What is really going on here

General Idea

Django already includes a mechanism where fields for one model are stored in more than one table – Multi Table Inheritance. That’s what happens when we do “normal” inheritance of models, without specifying anything special in the Meta of either of the models.

If we have:

from django.db import models

class Parent(models.Model):
    parental = models.IntegerField()

class Child(Parent):
    childish = models.BooleanField()

Then we can use the parental field on the Child class as if it was defined there. Multiple inheritance is also supported, and the following almost works:

from django.db import models

class Mother(models.Model):
    motherly = models.IntegerField()

class Father(models.Model):
    fatherly = models.IntegerField()

# This DOES NOT WORK, just almost
class Child(Mother, Father):
    locale = models.ForeignKey("localization.Locale")

So – if we fix the little bump (details below), then we can break our large model into many small pieces. We can throw any field that’s currently on the large model into its own model (and its own table); the large model will then subclass all of them. In principle, no other code will have to change.

Of course, that is a little too good to be true. Let us consider the…

Problems (and solutions)

Field clash

The first problem is that, as noted above, the models described above don’t actually work. both Mother and Father have a field named id (the automatically generated PK), and the child cannot have two of them.

So, we just need to define explicitly the primary key fields on the parent tables:

from django.db import models

class Mother(models.Model):
    mother_id = models.IntegerField(primary_key=True)
    motherly = models.IntegerField()

class Father(models.Model):
    father_id = models.IntegerField(primary_key=True)
    fatherly = models.IntegerField()

# Now this does work
class Child(Mother, Father):
    locale = models.ForeignKey("localization.Locale")

Implicit Joins

The above already allows us to reduce the size of the large table, which we assume is the biggest problem. But still, with this, by default, queries on the large model would join in all of the parts (as if we called select_related() with all of them); in most use-cases, this is redundant and wasteful.

The solution is to limit the fields, by default, to the ones on the actual child model, by using the model _meta API to figure out which fields we want, and the QuerySet only() method. A special manager class for broken-down models has a get_queryset() which sets this up.

Make accessed fields fetch their whole parent

With the above scheme, fields coming from parents all become deferred. This means that, when such a field is accessed for the first time, a database query is made to fetch its value. We’d prefer that, if a query is already made, we’ll get all the fields from the relevant parent.

The way this query for the deferred field is done (internally in Django) is by calling the model method refresh_from_db(); that method can take an argument that tells it exactly which fields to fetch.

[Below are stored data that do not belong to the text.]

Relaxed structures: CsKBa2Sb2

In CsKBa2Sb2, every Cs atom was replaced by Rb, Ag or Au. Each began in the structure of CsKBa2Sb2, and the atoms and the lattice relaxed within its symmetry.

CsKBa2Sb2 (P-6m2), relaxed in r2SCAN:
{"group": "P-6m2", "cell": {"a": 6.121, "c": 15.112}, "sites": [["Ba", "1c", "1/3", "2/3", 0], ["Ba", "1d", "1/3", "2/3", 0.5], ["Ba", "2i", "2/3", "1/3", 0.2557], ["Cs", "2g", 0, 0, 0.1282], ["K", "2g", 0, 0, 0.3783], ["Sb", "1e", "2/3", "1/3", 0], ["Sb", "1f", "2/3", "1/3", 0.5], ["Sb", "2h", "1/3", "2/3", 0.2571]]}

CsKBa2Sb2 (P-6m2), relaxed in PBEsol:
{"group": "P-6m2", "cell": {"a": 6.027, "c": 14.782}, "sites": [["Ba", "1c", "1/3", "2/3", 0], ["Ba", "1d", "1/3", "2/3", 0.5], ["Ba", "2i", "2/3", "1/3", 0.254], ["Cs", "2g", 0, 0, 0.1277], ["K", "2g", 0, 0, 0.3781], ["Sb", "1e", "2/3", "1/3", 0], ["Sb", "1f", "2/3", "1/3", 0.5], ["Sb", "2h", "1/3", "2/3", 0.2562]]}

RbKBa2Sb2 (P-6m2), relaxed in PBEsol:
{"group": "P-6m2", "cell": {"a": 5.986, "c": 14.696}, "sites": [["Ba", "1c", "1/3", "2/3", 0], ["Ba", "1d", "1/3", "2/3", 0.5], ["Ba", "2i", "2/3", "1/3", 0.252], ["K", "2g", 0, 0, 0.3765], ["Rb", "2g", 0, 0, 0.1265], ["Sb", "1e", "2/3", "1/3", 0], ["Sb", "1f", "2/3", "1/3", 0.5], ["Sb", "2h", "1/3", "2/3", 0.2527]]}

KAgBa2Sb2 (P-6m2), unstable to distortion according to a learned potential, relaxed in PBEsol:
{"group": "P-6m2", "cell": {"a": 5.809, "c": 14.065}, "sites": [["Ag", "2g", 0, 0, 0.0979], ["Ba", "1c", "1/3", "2/3", 0], ["Ba", "1d", "1/3", "2/3", 0.5], ["Ba", "2i", "2/3", "1/3", 0.2402], ["K", "2g", 0, 0, 0.3601], ["Sb", "1e", "2/3", "1/3", 0], ["Sb", "1f", "2/3", "1/3", 0.5], ["Sb", "2h", "1/3", "2/3", 0.2444]]}

KAuBa2Sb2 (P-6m2), unstable to distortion according to a learned potential, relaxed in PBEsol:
{"group": "P-6m2", "cell": {"a": 5.799, "c": 13.985}, "sites": [["Au", "2g", 0, 0, 0.0966], ["Ba", "1c", "1/3", "2/3", 0], ["Ba", "1d", "1/3", "2/3", 0.5], ["Ba", "2i", "2/3", "1/3", 0.2371], ["K", "2g", 0, 0, 0.3566], ["Sb", "1e", "2/3", "1/3", 0], ["Sb", "1f", "2/3", "1/3", 0.5], ["Sb", "2h", "1/3", "2/3", 0.2486]]}

RbKBa2Sb2 (P-6m2), held on the lattice of CsKBa2Sb2, relaxed in r2SCAN:
{"group": "P-6m2", "cell": {"a": 6.121, "c": 15.113}, "sites": [["Ba", "1c", "1/3", "2/3", 0], ["Ba", "1d", "1/3", "2/3", 0.5], ["Ba", "2i", "2/3", "1/3", 0.2528], ["K", "2g", 0, 0, 0.3765], ["Rb", "2g", 0, 0, 0.1265], ["Sb", "1e", "2/3", "1/3", 0], ["Sb", "1f", "2/3", "1/3", 0.5], ["Sb", "2h", "1/3", "2/3", 0.253]]}

RbKBa2Sb2 (P-6m2), held on the lattice of CsKBa2Sb2, relaxed in PBEsol:
{"group": "P-6m2", "cell": {"a": 6.027, "c": 14.782}, "sites": [["Ba", "1c", "1/3", "2/3", 0], ["Ba", "1d", "1/3", "2/3", 0.5], ["Ba", "2i", "2/3", "1/3", 0.2522], ["K", "2g", 0, 0, 0.3766], ["Rb", "2g", 0, 0, 0.1265], ["Sb", "1e", "2/3", "1/3", 0], ["Sb", "1f", "2/3", "1/3", 0.5], ["Sb", "2h", "1/3", "2/3", 0.2528]]}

Usually, when getting the value of a deferred field, the function is called with the name of that field only. We override it and make sure that whenever it is given names, we complement the list of names to include all the fields of relevant parent models.

Messed up id fields

On one hand: With Mutli Table Inheritance, for each of the parents, the child gets a parent_ptr one-to-one field – which means, there’s also a parent_ptr_id column in the table (and field in the model, which we care a lot less about).

On the other hand, the pointer-field to the first parent is also taken as the Child’s primary key – by default, Child has no id field.

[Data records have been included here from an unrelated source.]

Relaxed structures from a DFT study of an adlayer of CN on Cu(111)

They can include metastable forms and reference structures, such as a clean host or a free molecule. Learned potentials proposed many of the starting structures, and made any amorphous part.

A slab (C9Cu64N9), relaxed in rev-vdW-DF2 with the first 32 atoms held:
82
Lattice="10.2041 0 0 -5.102 8.837 0 0 0 22.5" pbc="T T F"
Cu 1.276 0.736 6
Cu 3.826 0.736 6
Cu 6.378 0.736 6
Cu 8.929 0.736 6
Cu 0 2.946 6
Cu 2.551 2.946 6
Cu 5.102 2.946 6
Cu 7.653 2.946 6
Cu -1.276 5.155 6
Cu 1.275 5.155 6
Cu 3.826 5.155 6
Cu 6.378 5.155 6
Cu -2.551 7.364 6
Cu 0 7.364 6
Cu 2.551 7.364 6
Cu 5.102 7.364 6
Cu 0 0 8.083
Cu 2.551 0 8.083
Cu 5.102 0 8.083
Cu 7.653 0 8.083
Cu -1.276 2.209 8.083
Cu 1.275 2.209 8.083
Cu 3.826 2.209 8.083
Cu 6.378 2.209 8.083
Cu -2.551 4.418 8.083
Cu 0 4.418 8.083
Cu 2.551 4.418 8.083
Cu 5.102 4.418 8.083
Cu -3.827 6.628 8.083
Cu -1.276 6.628 8.083
Cu 1.276 6.628 8.083
Cu 3.826 6.628 8.083
Cu 0.025 1.499 10.088
Cu 7.622 1.485 10.106
Cu -1.287 3.712 10.126
Cu -3.819 8.092 10.13
Cu 1.231 8.084 10.139
Cu 3.809 8.091 10.101
Cu 2.582 1.523 10.167
Cu 5.087 1.478 10.21
Cu 1.328 3.705 10.172
Cu 6.316 3.698 10.179
Cu -2.567 5.893 10.2
Cu -0.016 5.853 10.185
Cu 2.542 5.893 10.207
Cu 5.072 5.855 10.181
Cu -1.332 8.122 10.186
Cu 3.808 3.686 10.299
Cu 1.289 0.748 12.101
Cu 9.041 0.825 12.052
Cu 7.642 2.937 12.098
Cu 0.001 2.981 12.1
Cu 5.057 7.393 12.1
Cu 6.388 0.709 12.225
Cu -0.076 7.341 12.158
Cu 2.516 7.407 12.234
Cu 3.789 0.717 12.366
Cu 5.081 2.882 12.424
Cu 6.301 5.128 12.374
Cu 1.227 5.174 12.377
Cu 3.744 5.188 12.421
Cu -2.632 7.361 12.447
Cu -1.329 5.114 12.467
Cu 2.464 2.917 12.773
C 7.87 0.152 13.524
C 7.48 4.049 13.701
C -1.109 6.742 13.729
C 5.99 6.688 13.685
C 2.274 1.009 13.768
C 5.238 1.202 13.761
C 0.715 3.734 13.757
C 2.377 6.189 13.781
C 3.975 3.79 13.876
N 8.656 0.6 14.295
N 7.472 3.755 14.844
N 5.66 6.856 14.806
N 2.072 0.793 14.909
N 5.327 0.977 14.914
N 0.429 3.625 14.897
N 2.227 6.347 14.937
N -0.982 6.835 14.899
N 4.218 3.922 15.021

A slab (C9Cu64N9), relaxed in rev-vdW-DF2 with the first 32 atoms held:
82
Lattice="10.2041 0 0 -5.102 8.837 0 0 0 22.5" pbc="T T F"
Cu 1.276 0.736 6
Cu 3.826 0.736 6
Cu 6.378 0.736 6
Cu 8.929 0.736 6
Cu 0 2.946 6
Cu 2.551 2.946 6
Cu 5.102 2.946 6
Cu 7.653 2.946 6
Cu -1.276 5.155 6
Cu 1.275 5.155 6
Cu 3.826 5.155 6
Cu 6.378 5.155 6
Cu -2.551 7.364 6
Cu 0 7.364 6
Cu 2.551 7.364 6
Cu 5.102 7.364 6
Cu 0 0 8.083
Cu 2.551 0 8.083
Cu 5.102 0 8.083
Cu 7.653 0 8.083
Cu -1.276 2.209 8.083
Cu 1.275 2.209 8.083
Cu 3.826 2.209 8.083
Cu 6.378 2.209 8.083
Cu -2.551 4.418 8.083
Cu 0 4.418 8.083
Cu 2.551 4.418 8.083
Cu 5.102 4.418 8.083
Cu -3.827 6.628 8.083
Cu -1.276 6.628 8.083
Cu 1.276 6.628 8.083
Cu 3.826 6.628 8.083
Cu 0.02 1.488 10.088
Cu 7.623 1.477 10.103
Cu -1.292 3.719 10.117
Cu -3.819 8.094 10.13
Cu 1.23 8.075 10.149
Cu 3.812 8.081 10.112
Cu 2.58 1.527 10.166
Cu 5.09 1.474 10.21
Cu 1.318 3.709 10.165
Cu 6.323 3.703 10.168
Cu -2.572 5.92 10.217
Cu -0.016 5.856 10.19
Cu 2.54 5.888 10.217
Cu 5.074 5.862 10.185
Cu -1.323 8.117 10.174
Cu 3.818 3.692 10.28
Cu 1.277 0.765 12.104
Cu 9.033 0.808 12.056
Cu 7.638 2.922 12.083
Cu -0.02 2.975 12.084
Cu 5.084 7.389 12.117
Cu 6.394 0.691 12.23
Cu -0.101 7.33 12.172
Cu 2.514 7.389 12.25
Cu 3.788 0.716 12.328
Cu 5.089 2.867 12.404
Cu -1.359 5.126 12.4
Cu 6.32 5.131 12.356
Cu 1.199 5.177 12.415
Cu 3.771 5.214 12.448
Cu 2.496 2.974 12.5
Cu -2.653 7.418 12.748
C 7.878 0.121 13.534
C 0.865 3.577 13.713
C 7.471 4.025 13.685
C 5.867 6.576 13.741
C 2.313 0.488 13.753
C 5.207 1.146 13.752
C 3.918 3.713 13.82
C 2.379 6.164 13.798
C -1.011 6.588 13.771
N 8.659 0.563 14.314
N 0.534 3.41 14.833
N 7.506 3.712 14.822
N 2.067 0.696 14.888
N 5.333 0.916 14.9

We can make our own primary-key id field, that’s easy; but with the kind of use we have in mind, we’d want all these ..._ptr_id fields to also have just the same value as the id field. In fact, we don’t want them at all – we’d much prefer if the original id field is used instead. To achieve this, we need to define these fields more-or-less explicitly, and set them to all point to the same database column. This requires some messing with internals (Django isn’t really built to have columns shared between fields this way).

The solution involves a special type Foreign-Key field “family” – VirtualForeignKey, VirtualOneToOneField and VirtualParentLink; the former does the heavy lifting, and the latter two put a friendlier face on it. Making them work also requires some changes in the Django model _meta implementation – we define a subclass of the relevant Django class (django.db.model.options.Options) and plug it into the model.